Keep trading the BOC show

I’ve been loving trading the CAD in the second half of 2017. The whole team and the readers have been milking the trades surrounding the BOC. It’s giving some good ‘bang for your buck’ if you catch it right. With Poloz talking about going old school on central bank guidance (i.e. giving none) before policy moves, the CAD is going to continue to be a wild ride where the data will make the difference. Gauging the data will potentially be far more important than it has been for many years. We often see the euro do nothing on the same data points the CAD moves 100-150 pips. That’s old school and I welcome it with open arms.

Another ride on the Brexit rollercoaster

Use 2017 as the template until we get to the final hours of phase two when a deal will need to be done. In that, we traded the headlines, good or bad, statements, retractions and denials. Expect the same through the first half of 2018 but pencil in March for the first real deadline over what the shape of any trade deal will look like. That’s the date the EU has said it wants a blueprint to work on. While things still don’t look good for the UK getting a decent deal in the wider picture, the pound has held up relatively well. Unless we get big news, playing the 1.3000-1.3700/1.3800 range looks good, perhaps with extensions to 1.2750/00 & 1.3900/1.4000.

The best of the rest and the warning

Ranges will still dominate 2018 but as my colleagues note, it will be down to the central banks to bring the breaks. The easiest way to look at it is that every central bank wants to get back to normality, and as they do, we’ll see prices move on that expectation, until the market is fully bought in to what any particular central bank is doing. If you want to gauge possible moves and trends, take a flat dollar, work out what a central bank needs to do to get back to normal, and then you have a trading strategy to watch. The SNB is another bank still to change course, while the RBA and RBNZ are acting more normal in policy moves. When we see good strong trading ranges the key is having some patience to wait to trade the edges. We can also watch for ranges within ranges to give us quicker opportunities, and of course, trade the tech in between.

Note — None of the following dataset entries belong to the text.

{"formula": "Ba2GeSe4", "sg": "P21/m", "case": "+3% biaxial strain in the (100) plane, other dimensions held", "xc": "r2SCAN meta-GGA", "calculated energy band gap [eV]": 1.97}
{"formula": "molysite (Cl3Fe)", "xc": "MS2", "remark": "not the ground state", "D(E) averaged from about 0.2 eV below to about 0.2 eV above EF [states/eV per atom]": 0.662, "near-EF spin polarization [%]": -100, "largest local spin magnetic moment μ_spin [μ_B]": 0.885, "measured": "ordered moment = 4.3 μB (for Fe, 4.2 K, neutron diffraction)"}
{"formula": "Au2CaS4Si", "sg": "I222", "xc": "HSE06 hybrid DFT", "atomic volume [Å³/atom]": 24.6}
{"formula": "Mg3O6W", "sg": "R3", "xc": "MACE-MPA-0 (machine-learned potential)", "single-crystal elastic constant C44 [GPa]": 65.45, "Hill-averaged Poisson ratio": 0.276, "longitudinal sound velocity vl (polycrystalline) [km s⁻¹]": 6.713, "vt (polycrystal) [km s⁻¹]": 3.732, "Debye temperature derived from elastic moduli [K]": 555.2}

First-principles data

LiMgHgAs (F-43m) by HSE06 → V/N 19.2 Å³ per atom
Ni4Zn3Al (I4/mmm), at a pressure of 2.5 GPa by HSE06 → V/N 11.6 Å³ per atom
CaCd2PdPt (Cmcm) by PBEsol → V/N 21.0 Å³ per atom
Mo4SnPN2 (P-6m2) by MACE-MPA-0 (machine-learned potential) (remark: doubtful: it relaxed to a cell whose proportions differ from the given one's by over 8%) → V/N 13.7 Å³ per atom
B2 VRu (Pm-3m) by LDA → V/N 12.8 Å³ per atom [observed: volume 13.37 Å³/atom (diffraction)]
MgCd5S4Te2 (P1) by r2SCAN → V/N 27.9 Å³ per atom
Cs2LiInCl6 (Fm-3m) by PBEsol → V/N 26.7 Å³ per atom [observed: Cs2LiInCl6 (R-3m): volume 28.02 Å³/atom (diffraction)]
TiNbMoAl (P4mm) by HSE06 → V/N 16.3 Å³ per atom
Ba6AlGaO10 (I-42m) by vdW-DF3-opt2 → V/N 17.1 Å³ per atom
BaHgAsH (P4/nmm), -0.5% biaxial strain parallel to (001) by HSE03 (remark: doubtful: it relaxed to a cell whose proportions differ from the given one's by over 8%) → V/N 23.1 Å³ per atom
Sn2Cd4SeTe5 (P3m1) by PBEsol → V/N 27.4 Å³ per atom
MoP (P6_3/mmc) by PET-OMAD-S (machine-learned potential) → V/N 14.1 Å³ per atom [observed: MoP (P-6m2): volume 14.35 Å³/atom (diffraction)]
V2Pd5Pt (I4/mmm) by vdW-DF2 (remark: not the ground state) → V/N 16.2 Å³ per atom
MgPd5 (Cmmm), -1.2% biaxial strain parallel to (001) by EAM (force field) → V/N 15.5 Å³ per atom
InBN2 (P-4m2) by PBEsol → V/N 9.9 Å³ per atom
In6As5N (P31m), +1% biaxial strain parallel to (10-10) by GFN1-xTB (tight binding) → V/N 25.8 Å³ per atom
Mg3Y2Sc (P4/mmm) by MACE-MPA-0 (machine-learned potential) → V/N 26.2 Å³ per atom
RbMgBi (P4/nmm), -0.75% biaxial strain in the (110) plane by r2SCAN → V/N 35.6 Å³ per atom
MgTiRuIr (F-43m) by r2SCAN → V/N 14.5 Å³ per atom
Be4Te3O (P-43m) by AM05 → V/N 17.4 Å³ per atom
Rb2TaSCl5 (I4mm) by OFR2 → V/N 27.0 Å³ per atom
Hf2Mn3Ga (R-3m) by mBEEF → V/N 14.0 Å³ per atom
Mg2SbAsO6 (Cmcm) by mBEEF → V/N 13.1 Å³ per atom
Al6Si5 (R-3c), -0.8% biaxial strain parallel to (0001) by MACE-MPA-0 (machine-learned potential) → V/N 19.2 Å³ per atom
HfZrGe2As2 (P4mm) by vdW-DF-cx → V/N 18.5 Å³ per atom
ZrSe5 (Cmcm), -2.4% strain applied along the [001] axis by optPBE-vdW → V/N 27.2 Å³ per atom
MnP-type PdSi (Pnma) by HSE03 → V/N 14.7 Å³ per atom [observed: volume 14.65 Å³/atom (diffraction)]
YHf2N3 (P-3m1), -1% strain applied along the [0001] axis by r2SCAN → V/N 12.4 Å³ per atom
Al3Ge (Fm-3m) by PET-OMat-S (machine-learned potential) → V/N 17.6 Å³ per atom
Cu2AgVTe4 (P-42m) by PET-OMAD-S (machine-learned potential) → V/N 26.6 Å³ per atom
LaAuN (P4/nmm) by PBEsol → V/N 17.7 Å³ per atom
CdI2-type ZrTe2, +3% strain applied along the [11-20] axis by rVV10 → V/N 31.8 Å³ per atom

Within r2SCAN, Sr3Ga2O6 (space group I4/mmm) is found to have a second-order elastic constant C11 of 188 GPa, a second-order elastic constant C12 of 140 GPa, a second-order elastic constant C13 of 64.7 GPa, a second-order elastic constant C33 of 222 GPa, a second-order elastic constant C44 of 62.6 GPa and a second-order elastic constant C66 of 115 GPa.

Within r2SCAN+rVV10, K3CeAc2Se6 (space group C2/m) is found to have a dNN(Ce–Se) of 3.01 Å, a dNN(Ac–Se) of 3.11 Å and a dNN(K–Se) of 3.32 Å.

Within r2SCAN, La5Cu2Au5 (space group C2/m) is found to have a L* value of 81, a CIE a* of 0.00, a b* of 15 and a C* (CIELAB color) of 15.

Within r2SCAN+U+rVV10, TlMoH2Br8 (space group P-1) is found to have a Tl 6s orbital occupancy per atom of 1.6, a normalized first moment of the occupied Tl 6s projected density of states about the VBM of -4.72 eV, a Tl 6p orbital occupancy per atom of 1.1, a Mo 4d orbital occupancy per atom of 4.6, a normalized first moment of the occupied Mo 4d projected density of states about the VBM of -3.61 eV and a H 1s orbital occupancy per atom of 0.6.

Task: estimate the rev-vdW-DF2 result for C6H6* on Ir(211).
Answer: minimum adsorbate–surface C–Ir distance 2.15 Å and maximum C-C bond length within the adsorbate 1.47 Å

Q: What does rev-vdW-DF2//r2SCAN+rVV10 give for the removal of one surface atom as TiBr4(g) on hydroxylated anatase TiO2(001), with 4.7 terminal OH per nm², after replacing 4.7 OH per nm² by Br (surface area of 1.28 nm² per cell) (remark: not checked against measurements; an upper bound)?
A: The removal energy at the easiest site found, with any ligands taken from the surface is 5.53 eV.

Q: What does r2SCAN with semicore states give for an O atom (bonded to 2 In and 2 Zn at 1.95 to 2.26 Å) in amorphous In-Ga-Zn-O (In:Ga:Zn = 3:2:1) (quenched sample no. 1, free of defects) (remark: such values missed their lab check; a learned potential made the glass; the sign means little, as η is near 1)?
A: The ¹⁷O QCC (C_Q) is -1.01 MHz.

Q: What does PBE0-D3(BJ)//ωB97X-D3(BJ) give for the product-side complex along the gas-phase abstraction path from RuCl4 + SiCl3 to RuCl3 + SiCl4 (doublet state) (remark: not checked against measurements; a ground state's spin is unsure)?
A: The relative enthalpy ΔH at 298 K (isolated reactants taken as zero) is -196.3 kJ/mol.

Now for the warning. Probably the biggest thing that affects our trading is volatility. If there’s been one thing that’s been prevalent in 2017, it was low volatility. That’s another big sign of normality. It may be the calm before the next big storm but unfortunately, it’s no help to our trading. Low volatility means we see smaller trading ranges. It can mean trendless markets and shorter trends. As traders we want to be one step ahead of the game so if we know that markets are going to be less volatile, we can adjust our trading styles to suit. In the latter part of 2017 I spend most of my time on short term trades, or ‘jobbing’ as we used to call it. If I liked a level or trade, I’d get in but my expectations we’re very low. If I went 10-20 pips in profit quickly, I’d take half off and lock in the rest. My advice in 2018 is to watch the daily ranges and trade them accordingly. There’s no point having a 100-pip profit target if the market range has been 40 pips for days on end. Trade what you can get, lock in some profit as early as possible before trying to bag those extra pips. If you manage to grab 20 pips in a day’s 60 pip trading range, you’ve just captured 33% of the day’s move. That’s no mean feat and it shouldn’t be ignored or dismissed. There’s good money in that.

As always, it’s not just about us but the readership too so please feel free to give us your thoughts for 2018.

All that’s left is for the whole team at ForexFlow to wish you a happy, healthy, safe and prosperous 2018.